A minimal-dependency variant for use inside the dependency graph of core classes. Typically a subset of the full API, no dependencies on other framework classes beyond the root boop, and focused on the one or two operations that matter for the intended caller. Examples:

Collection::Map::Simple – plain key-value hash with set/get/has/keys, no ordering, no delimiters, no Iterator.
Config::Simple – flat key=value parser with # comments and blank-line skipping. No INI sections, no object wrapper, no round-trip.

`Class::Fast`

An optimized-hot-path variant. Already demonstrated by Collection::Map::Fast (flat compound-key store, O(1) get/set, no insertion ordering). The conventional signal is “this sacrifices features for speed.”

What the convention is NOT

Not a mandate. Most classes will have neither variant.
Not a symmetry requirement. A class can have ::Simple without ::Fast, or vice versa.
Not the same as inheritance. The variants don’t share an inheritance chain – each implements what it needs directly.

Class Properties (static/instance)

Design decision (settled): No implicit fallback. Java/C#/Ruby model.

$obj.prop reads the instance’s own value from __boop_static["${objId}.${prop}"]
ClassName.prop reads the class value from __boop_static["${className}.${prop}"]
These are independent. Setting one doesn’t affect the other.
If a developer wants inherited defaults, they call $obj.inheritValueFor prop in their constructor – explicit, not magic.

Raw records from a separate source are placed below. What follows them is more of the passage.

DFT results

[r²SCAN] Li2ZnSi (P63/mmc), (0001) surface, 8.1 Å film: vacuum work function = 2.21 eV
[HSE06] monoclinic In3Sc2YN6 (Cm, monoclinic), neutral Sc vacancy (site 1 of 2), 24 atoms per supercell: calculated maximum bandgap in the neighbourhood of the Fermi energy = 0.662 eV, calculated HOMO-LUMO gap = 0.000 eV, net spin magnetisation per cell = 3 Bohr magnetons, maximum site-projected spin moment = 0.365 Bohr magnetons
[HSE12s] monoclinic Zn7Ag2Ca3 (C2/m, monoclinic): D(E) averaged from about 0.4 eV below to about 0.4 eV above EF = 0.386 states/eV per atom
[TM] TaHfSi, thin film exposing the (001) face, ~7 Å thick, indexed on the ordered crystal's axes, outermost Hf replaced by Ti: vacuum work function = 3.77 eV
Simulation summary

- GaNiTa in P-62m: SevenNet-l3i5 (machine-learned potential) (remark: doubtful: it relaxed to a cell whose proportions differ from the given one's by over 8%) enthalpy of formation -0.39 eV per atom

Constructor Preamble: `into=` Guard

Any constructor (or method) that receives into= from its caller AND calls other framework code internally must save and clear into at the top to prevent leakage into subcalls:

MyClass.new() {
  local __MyClass_new_into="${into:-}"; into=''
  # ... internal work ...
  boop.pass "$_Self" ${__MyClass_new_into:+$__MyClass_new_into}
}

See docs/GOTCHAS.md “Environment Prefix Leakage” for the full explanation of why this is necessary.